§ **Exercise brief**
According to the article on Russia's change of war commander in Ukraine, which general became the head of Russia's forces there in April 2022?

§ **Text section**

Russia Replaces Its Ukraine War Chief—Again
Experts are asking: Why now?
Welcome back to Foreign Policy’s SitRep! Jack here while Robbie enjoys some time off.
Welcome back to Foreign Policy’s SitRep! Jack here while Robbie enjoys some time off.
We’re starting off with some incredibly sad news. On Tuesday, we learned that Blake Hounshell, a former Foreign Policy managing editor, died at age 44. Hounshell, who went on to work as a top editor at Politico and the New York Times, led FP to three National Magazine Awards from 2009 to 2013 and spearheaded our trek into the internet age. He is survived by his wife Sandy and two children. The New York Times and Politico both wrote beautiful obituaries to Blake and have jointly set up a GoFundMe page to support his family.
Alright, here’s what’s on tap for the day: Russia swaps out its top general in Ukraine (again), Japan has OK’d more Marines to go to Okinawa, and the Kremlin hosts Iran’s top diplomat amid a push for more ballistic missiles.
If you would like to receive Situation Report in your inbox every Thursday, please sign up here.
Changing of the Guard
That was the question that was on the minds of U.S. officials and analysts when in a shock move, Russia’s defense ministry announced on Wednesday that Gen. Valery Gerasimov, chief of the Russian General Staff, would become the overall commander of the Kremlin’s war in Ukraine, demoting the current commander, Sergey Surovikin, to become one of his three deputies.
Russia is having its best streak of battlefield luck in months, closing ranks around the Donbas town of Soledar and Bakhmut, a deadly vortex rich in salt and gypsum mines, which may help explain the paramilitary Wagner Group’s interest in it. Russia has also succeeded in sucking more Ukrainian troops into a fight in the Donbas that’s not central to Kyiv’s war aims, draining Ukraine’s manpower when they can least afford it.
“It seems as though the command and control situation has gotten better,” said Rob Lee, a senior fellow in the Foreign Policy Research Institute’s Eurasia Program. “It’s not a moment where they obviously needed a change.”
Russia also had two chances to appoint a top commander like Gerasimov: the first, in April 2022, when Gen. Aleksandr Dvornikov became the head of Russia’s forces in Ukraine after the failure of its initial assault on Kyiv, and the second, in October 2022, after Ukraine’s eastern counteroffensive, after which Surovikin became overall commander.
“You’d think if Gerasimov was going to take charge, it would have happened at a time when the war was in a critical situation for Russia,” Lee added.
But officials and analysts also believe there are internal Kremlin politics at play with the change. As Russia’s unified commander in Ukraine, Surovikin had a powerful role that could have upset the centrality of Defense Minister Sergei Shoigu and Gerasimov, who are closely allied.

§ **Data**
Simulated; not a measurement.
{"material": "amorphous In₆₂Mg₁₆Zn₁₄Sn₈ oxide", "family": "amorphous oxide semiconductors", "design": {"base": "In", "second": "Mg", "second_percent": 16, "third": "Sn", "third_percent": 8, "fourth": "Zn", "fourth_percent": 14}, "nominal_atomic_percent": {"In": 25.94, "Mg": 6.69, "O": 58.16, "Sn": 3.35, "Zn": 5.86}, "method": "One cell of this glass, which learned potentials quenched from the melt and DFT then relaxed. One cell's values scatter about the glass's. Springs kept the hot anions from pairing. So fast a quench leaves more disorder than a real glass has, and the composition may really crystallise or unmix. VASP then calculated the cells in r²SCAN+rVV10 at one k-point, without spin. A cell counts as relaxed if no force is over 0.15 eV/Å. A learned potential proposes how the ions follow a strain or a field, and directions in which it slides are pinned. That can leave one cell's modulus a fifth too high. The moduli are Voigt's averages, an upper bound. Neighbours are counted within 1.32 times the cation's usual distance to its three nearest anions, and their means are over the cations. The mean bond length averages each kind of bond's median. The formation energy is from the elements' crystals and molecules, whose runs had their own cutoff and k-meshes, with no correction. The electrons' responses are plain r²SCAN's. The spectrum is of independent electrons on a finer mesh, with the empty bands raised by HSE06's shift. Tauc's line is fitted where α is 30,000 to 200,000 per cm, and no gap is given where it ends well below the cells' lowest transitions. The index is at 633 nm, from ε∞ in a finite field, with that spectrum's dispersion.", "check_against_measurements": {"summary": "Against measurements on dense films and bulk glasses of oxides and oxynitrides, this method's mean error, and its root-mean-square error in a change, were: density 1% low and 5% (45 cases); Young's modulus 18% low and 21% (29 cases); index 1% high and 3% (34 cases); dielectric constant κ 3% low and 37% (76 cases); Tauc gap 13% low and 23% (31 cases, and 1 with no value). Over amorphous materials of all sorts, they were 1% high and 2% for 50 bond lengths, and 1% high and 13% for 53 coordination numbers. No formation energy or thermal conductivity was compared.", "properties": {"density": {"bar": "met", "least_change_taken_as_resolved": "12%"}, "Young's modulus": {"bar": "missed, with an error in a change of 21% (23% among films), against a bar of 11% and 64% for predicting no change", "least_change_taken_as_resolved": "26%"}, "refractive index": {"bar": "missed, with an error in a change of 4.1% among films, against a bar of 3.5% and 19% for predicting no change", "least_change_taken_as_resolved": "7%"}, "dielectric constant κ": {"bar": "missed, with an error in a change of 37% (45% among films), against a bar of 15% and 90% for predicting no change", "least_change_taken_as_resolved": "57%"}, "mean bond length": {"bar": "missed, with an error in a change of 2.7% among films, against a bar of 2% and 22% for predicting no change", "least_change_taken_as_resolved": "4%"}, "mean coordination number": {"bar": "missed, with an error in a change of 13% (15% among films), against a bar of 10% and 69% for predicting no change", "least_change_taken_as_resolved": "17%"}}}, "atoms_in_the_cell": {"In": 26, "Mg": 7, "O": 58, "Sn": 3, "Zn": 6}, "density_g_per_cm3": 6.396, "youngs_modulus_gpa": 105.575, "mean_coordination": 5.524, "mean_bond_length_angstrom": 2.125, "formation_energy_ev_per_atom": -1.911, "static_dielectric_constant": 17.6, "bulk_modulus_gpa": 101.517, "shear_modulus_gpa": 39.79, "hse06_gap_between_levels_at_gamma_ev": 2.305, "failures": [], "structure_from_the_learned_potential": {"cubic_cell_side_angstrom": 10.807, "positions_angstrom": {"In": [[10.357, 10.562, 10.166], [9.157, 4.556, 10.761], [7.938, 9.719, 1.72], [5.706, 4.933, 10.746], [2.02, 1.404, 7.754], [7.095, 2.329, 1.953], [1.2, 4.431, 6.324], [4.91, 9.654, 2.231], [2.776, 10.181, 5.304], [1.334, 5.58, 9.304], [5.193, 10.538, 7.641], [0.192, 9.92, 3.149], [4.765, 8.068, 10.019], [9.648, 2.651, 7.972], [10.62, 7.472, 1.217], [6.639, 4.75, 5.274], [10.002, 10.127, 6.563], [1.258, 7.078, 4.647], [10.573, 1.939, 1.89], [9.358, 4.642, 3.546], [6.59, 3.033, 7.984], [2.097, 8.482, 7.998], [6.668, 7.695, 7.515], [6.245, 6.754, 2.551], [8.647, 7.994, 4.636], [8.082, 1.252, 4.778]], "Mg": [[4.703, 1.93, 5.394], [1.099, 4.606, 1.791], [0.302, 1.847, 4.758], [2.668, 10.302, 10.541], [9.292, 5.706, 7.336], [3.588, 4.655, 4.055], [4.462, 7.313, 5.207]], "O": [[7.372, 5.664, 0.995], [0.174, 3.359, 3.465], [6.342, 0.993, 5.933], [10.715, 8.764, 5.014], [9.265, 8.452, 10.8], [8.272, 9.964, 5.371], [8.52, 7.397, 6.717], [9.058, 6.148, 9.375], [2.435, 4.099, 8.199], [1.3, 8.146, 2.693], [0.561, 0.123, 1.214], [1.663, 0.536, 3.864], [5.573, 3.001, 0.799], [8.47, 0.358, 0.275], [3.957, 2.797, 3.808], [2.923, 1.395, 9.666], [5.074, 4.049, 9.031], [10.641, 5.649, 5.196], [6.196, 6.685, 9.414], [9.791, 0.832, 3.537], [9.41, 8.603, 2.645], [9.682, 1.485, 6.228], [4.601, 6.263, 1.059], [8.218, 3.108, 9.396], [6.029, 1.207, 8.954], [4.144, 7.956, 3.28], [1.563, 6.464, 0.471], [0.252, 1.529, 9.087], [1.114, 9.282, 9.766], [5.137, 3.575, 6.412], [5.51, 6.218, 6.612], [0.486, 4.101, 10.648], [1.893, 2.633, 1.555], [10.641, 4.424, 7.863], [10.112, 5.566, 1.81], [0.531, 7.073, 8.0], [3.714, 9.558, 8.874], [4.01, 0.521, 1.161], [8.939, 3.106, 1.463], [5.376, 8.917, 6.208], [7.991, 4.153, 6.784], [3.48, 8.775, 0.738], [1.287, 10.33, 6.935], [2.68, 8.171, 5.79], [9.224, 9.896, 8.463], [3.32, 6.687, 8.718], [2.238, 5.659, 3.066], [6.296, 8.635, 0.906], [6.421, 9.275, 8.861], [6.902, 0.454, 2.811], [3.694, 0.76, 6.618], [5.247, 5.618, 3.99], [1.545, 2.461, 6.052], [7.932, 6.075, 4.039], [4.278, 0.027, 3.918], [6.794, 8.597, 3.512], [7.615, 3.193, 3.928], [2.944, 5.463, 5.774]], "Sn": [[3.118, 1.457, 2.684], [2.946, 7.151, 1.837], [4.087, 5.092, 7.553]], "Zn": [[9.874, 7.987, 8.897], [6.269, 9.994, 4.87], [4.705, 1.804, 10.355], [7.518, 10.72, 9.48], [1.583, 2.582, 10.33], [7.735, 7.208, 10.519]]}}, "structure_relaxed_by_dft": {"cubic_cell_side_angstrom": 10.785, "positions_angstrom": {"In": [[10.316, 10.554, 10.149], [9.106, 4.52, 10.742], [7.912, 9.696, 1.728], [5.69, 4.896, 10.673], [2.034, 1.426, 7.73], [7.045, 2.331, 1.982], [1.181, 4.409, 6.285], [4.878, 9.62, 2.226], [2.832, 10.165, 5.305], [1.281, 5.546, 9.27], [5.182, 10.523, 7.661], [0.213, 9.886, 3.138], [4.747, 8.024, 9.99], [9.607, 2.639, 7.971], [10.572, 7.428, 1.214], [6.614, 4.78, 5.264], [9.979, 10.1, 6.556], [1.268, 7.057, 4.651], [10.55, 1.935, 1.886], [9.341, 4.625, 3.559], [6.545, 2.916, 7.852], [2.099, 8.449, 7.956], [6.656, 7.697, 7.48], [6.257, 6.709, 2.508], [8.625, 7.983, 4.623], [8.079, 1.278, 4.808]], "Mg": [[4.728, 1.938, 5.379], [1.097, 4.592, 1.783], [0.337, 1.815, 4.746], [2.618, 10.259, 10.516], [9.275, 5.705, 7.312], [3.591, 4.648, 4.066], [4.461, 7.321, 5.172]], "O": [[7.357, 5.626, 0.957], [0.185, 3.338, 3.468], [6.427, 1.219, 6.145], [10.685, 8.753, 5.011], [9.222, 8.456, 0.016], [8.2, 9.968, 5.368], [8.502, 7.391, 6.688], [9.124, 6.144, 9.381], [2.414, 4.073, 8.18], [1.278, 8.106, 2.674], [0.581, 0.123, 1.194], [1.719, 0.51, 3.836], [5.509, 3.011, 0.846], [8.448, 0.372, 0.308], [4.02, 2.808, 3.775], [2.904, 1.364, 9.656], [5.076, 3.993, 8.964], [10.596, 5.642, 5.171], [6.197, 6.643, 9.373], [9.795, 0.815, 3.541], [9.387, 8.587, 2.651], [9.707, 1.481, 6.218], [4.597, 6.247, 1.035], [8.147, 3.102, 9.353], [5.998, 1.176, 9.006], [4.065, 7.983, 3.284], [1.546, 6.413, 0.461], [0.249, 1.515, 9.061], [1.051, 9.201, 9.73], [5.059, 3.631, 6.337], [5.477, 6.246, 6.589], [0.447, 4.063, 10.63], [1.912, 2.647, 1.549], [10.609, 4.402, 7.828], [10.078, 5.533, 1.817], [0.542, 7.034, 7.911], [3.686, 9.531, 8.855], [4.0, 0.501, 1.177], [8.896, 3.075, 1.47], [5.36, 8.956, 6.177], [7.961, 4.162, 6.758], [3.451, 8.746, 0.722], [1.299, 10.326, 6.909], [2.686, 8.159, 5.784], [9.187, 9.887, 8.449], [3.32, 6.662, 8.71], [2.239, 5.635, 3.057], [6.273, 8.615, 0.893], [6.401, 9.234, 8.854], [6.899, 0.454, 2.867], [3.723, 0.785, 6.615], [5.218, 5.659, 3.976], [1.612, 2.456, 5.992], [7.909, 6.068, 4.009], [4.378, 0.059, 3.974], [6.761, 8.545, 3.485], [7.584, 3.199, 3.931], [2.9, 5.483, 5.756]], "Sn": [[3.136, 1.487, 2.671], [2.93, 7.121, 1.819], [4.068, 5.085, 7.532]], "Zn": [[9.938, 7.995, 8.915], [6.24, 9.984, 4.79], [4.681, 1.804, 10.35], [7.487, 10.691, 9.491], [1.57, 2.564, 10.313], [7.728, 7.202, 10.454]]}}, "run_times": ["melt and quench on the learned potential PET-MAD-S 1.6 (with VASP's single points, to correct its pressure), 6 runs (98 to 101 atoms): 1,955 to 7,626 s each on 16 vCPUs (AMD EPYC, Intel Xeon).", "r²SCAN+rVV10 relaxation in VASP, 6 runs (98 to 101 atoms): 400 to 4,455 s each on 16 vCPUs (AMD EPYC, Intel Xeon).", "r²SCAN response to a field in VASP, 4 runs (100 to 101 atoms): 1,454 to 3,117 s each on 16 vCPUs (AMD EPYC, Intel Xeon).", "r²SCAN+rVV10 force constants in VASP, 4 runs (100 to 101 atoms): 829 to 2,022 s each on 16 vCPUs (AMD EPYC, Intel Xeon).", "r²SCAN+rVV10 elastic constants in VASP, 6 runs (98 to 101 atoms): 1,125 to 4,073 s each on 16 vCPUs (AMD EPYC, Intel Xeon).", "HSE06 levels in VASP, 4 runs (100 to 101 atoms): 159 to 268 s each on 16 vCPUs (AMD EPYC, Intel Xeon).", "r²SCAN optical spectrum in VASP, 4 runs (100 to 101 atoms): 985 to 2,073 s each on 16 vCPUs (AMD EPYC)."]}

§ **Answer for the task**
Gen. Aleksandr Dvornikov.